I prefer to use base graphics instead of ggplot2:
#some data with a linear model
x <- 1:20
set.seed(1)
y <- 3*log(x)+5+rnorm(20)
#plot data
plot(y~x)
#fit log model
fit <- lm(y~log(x))
#look at result and statistics
summary(fit)
#extract coefficients only
coef(fit)
#plot fit with confidence band
matlines(x=seq(from=1,to=20,length.out=1000),
y=predict(fit,newdata=list(x=seq(from=1,to=20,length.out=1000)),
interval="confidence"))
#some data with a non-linear model
set.seed(1)
y <- log(0.1*x)+rnorm(20,sd=0.1)
#plot data
plot(y~x)
#fit log model
fit <- nls(y~log(a*x),start=list(a=0.2))
#look at result and statistics
summary(fit)
#plot fit
lines(seq(from=1,to=20,length.out=1000),
predict(fit,newdata=list(x=seq(from=1,to=20,length.out=1000))))
You can easily specify alternative smoothing methods (such as lm(), linear least-squares fitting) and an alternative formula
library(ggplot2)
g0 <- ggplot(dat, aes(horizon, success)) + geom_line() + geom_area(alpha=0.3)
g0 + stat_smooth(method="lm",formula=y~log(x),fill="red")
The confidence bands are automatically included: I changed the color to make them visible since they're very narrow. You can use se=FALSE in stat_smooth to turn them off.
The other answer shows you how to get the coefficients:
coef(lm(success~log(horizon),data=dat))
I can imagine you might next want to add the equation to the graph: see Adding Regression Line Equation and R2 on graph
I'm pretty sure a simple +scale_y_log10() would get you what you wanted. GGPlot stats are calculated after transformations, so the loess() would then be calculated on the log transformed data.

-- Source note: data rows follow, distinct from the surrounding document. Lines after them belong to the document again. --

Relaxed surfaces of TaGeCo (F-43m)

Miller indices refer to the conventional cell with roughly a = 5.7 Å. A slab's termination, or an adsorbate's site, needn't be the most stable one. Unless it was free, the lattice is the bulk crystal's, which may come from another functional.

A (110) slab (8 Co, 8 Ge and 8 Ta atoms), relaxed in r2SCAN+rVV10:
24
Lattice="3.9943 0 0 0 5.6488 0 0 0 28.8802" pbc="T T F"
Ge 0 2.76 7.429
Co 1.997 1.353 7.523
Ta 0 5.558 7.483
Ta 1.997 2.836 9.417
Co 0 4.288 9.438
Ge 1.997 0.015 9.457
Co 1.997 1.43 11.443
Ge 0 2.848 11.438
Ta 0 0.028 11.452
Ge 1.997 0.022 13.445
Ta 1.997 2.846 13.439
Co 0 4.26 13.443
Ta 0 0.021 15.441
Co 1.997 1.436 15.438
Ge 0 2.846 15.435
Ge 1.997 0.024 17.442
Ta 1.997 2.852 17.428
Co 0 4.255 17.437
Co 1.997 1.463 19.442
Ge 0 2.839 19.424
Ta 0 0.012 19.463
Ta 1.997 2.734 21.397
Co 0 4.178 21.357
Ge 1.997 5.585 21.451

A (331) slab (10 Co, 10 Ge and 10 Ta atoms), relaxed in r2SCAN+rVV10 with the first 12 atoms held:
30
Lattice="3.9943 0 0 1.9972 8.7055 0 0 0 27.2114" pbc="T T F"
Ge 3.994 3.665 11.338
Co 1.997 2.291 11.662
Ta 3.994 0.916 11.986
Ge 1.997 6.873 12.634
Co 3.994 5.498 12.958
Ta 1.997 4.124 13.282
Ge 1.997 1.375 13.93
Co 0 0 14.254
Ta 3.994 7.331 14.578
Ge 3.994 4.582 15.226
Co 1.997 3.207 15.55
Ta 3.994 1.833 15.874
Ge 3.994 2.504 7.663
Co 1.997 1.258 7.894
Ta 1.997 8.535 8.172
Ge 1.997 5.888 8.732
Co 3.994 4.561 9.053
Ta 1.998 3.202 9.348
Ge 1.997 0.441 10.071
Co 1.997 7.795 10.373
Ta 3.994 6.397 10.672
Ge 1.997 7.801 16.538
Co 3.994 6.454 16.853
Ta 1.997 5.044 17.174
Ge 1.997 2.237 17.812
Co 3.994 0.896 18.168
Ta 3.995 8.181 18.489
Ge 3.994 5.466 19.151
Co 1.997 4.04 19.347
Ta 3.995 2.734 19.673

A (100) slab (12 Co, 12 Ge and 12 Ta atoms), relaxed in r2SCAN+rVV10 with the first 22 atoms held:
36
Lattice="3.9943 0 0 0 7.9887 0 0 0 31.8465" pbc="T T F"
Ge 0 0 11.687
Ta 1.997 1.997 11.687
Ge 0 3.994 11.687
Ta 1.997 5.992 11.687
Co 0 1.997 13.099
Co 0 5.992 13.099
Ta 0 0 14.511
Ge 1.997 1.997 14.511
Ta 0 3.994 14.511
Ge 1.997 5.992 14.511
Co 1.997 0 15.923
Co 1.997 3.994 15.923
Ge 0 0 17.335
Ta 1.997 1.997 17.335
Ge 0 3.994 17.335
Ta 1.997 5.992 17.335
Co 0 1.997 18.748
Co 0 5.992 18.748
Ta 0 0 20.16
Ge 1.997 1.997 20.16
Ta 0 3.994 20.16
Ge 1.997 5.992 20.16
Co 0 5.992 7.639
Ge 1.997 1.997 8.8
Ge 1.997 5.992 8.803
Ta 0 0.093 8.896
Ta 0 3.901 8.896
Co 1.997 3.997 10.297
Co 1.997 7.986 10.297
Co 1.997 0.048 21.556
Co 1.997 3.946 21.556
Ta 1.997 5.992 22.923
Ta 1.997 1.997 22.961
Ge 0 0.05 23.073
Ge 0 3.944 23.073
Co 0 5.992 24.237

A (110) slab (11 Co, 11 Ge and 11 Ta atoms), relaxed in r2SCAN+rVV10 with the first 9 atoms held:
33
Lattice="3.9943 0 0 0 5.6488 0 0 0 34.8717" pbc="T T F"
Ta 0 0 15.439
Co 1.997 1.412 15.439
Ge 0 2.824 15.439
Ge 1.997 0 17.436
Ta 1.997 2.824 17.436
Co 0 4.237 17.436
Ta 0 0 19.433
Co 1.997 1.412 19.433
Ge 0 2.824 19.433
Ge 0 2.741 7.429
Co 1.997 1.333 7.524
Ta 0 5.544 7.485
Ta 1.997 2.815 9.418
Co 0 4.267 9.439
Ge 1.997 5.642 9.456
Co 1.997 1.408 11.443
Ge 0 2.827 11.438
Ta 0 0.006 11.452
Ge 1.997 0 13.444
Ta 1.997 2.824 13.44
Co 0 4.238 13.442
Ge 1.997 0 21.428
Ta 1.997 2.824 21.432
Co 0 4.238 21.429
Ta 0 0.006 23.42
Co 1.997 1.408 23.429
Ge 0 2.827 23.433
Co 0 4.267 25.433
Ge 1.997 5.642 25.415
Ta 1.997 2.815 25.454
Co 1.997 1.333 27.347
Ge 0 2.741 27.443
Ta 0 5.544 27.387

I've just written a blog post here that describes how to match Excel's logarithmic curve fitting exactly. The nub of the approach centers around the lm() function:
# Set x and data.to.fit to the independent and dependent variables
data.to.fit <- c(0.5998,0.5884,0.5777,0.5671,0.5562,0.5453,0.5351,0.524,0.515,0.5072,0.4999,0.4988,0.4988,0.4973,0.49,0.4958,0.4940,0.4921,0.4901,0.4868,0.4823,0.4772,0.4710)
x <- c(seq(1, length(data.to.fit)))
data.set <- data.frame(x, data.to.fit)
# Perform a logarithmic fit to the data set
log.fit <- lm(data.to.fit~log(x), data=data.set)
# Print out the intercept, log(x) parameters, R-squared values, etc.
summary(log.fit)
# Plot the original data set
plot(data.set)
# Add the log.fit line with confidence intervals
matlines(predict(log.fit, data.frame(x=x), interval="confidence"))
Hope that helps.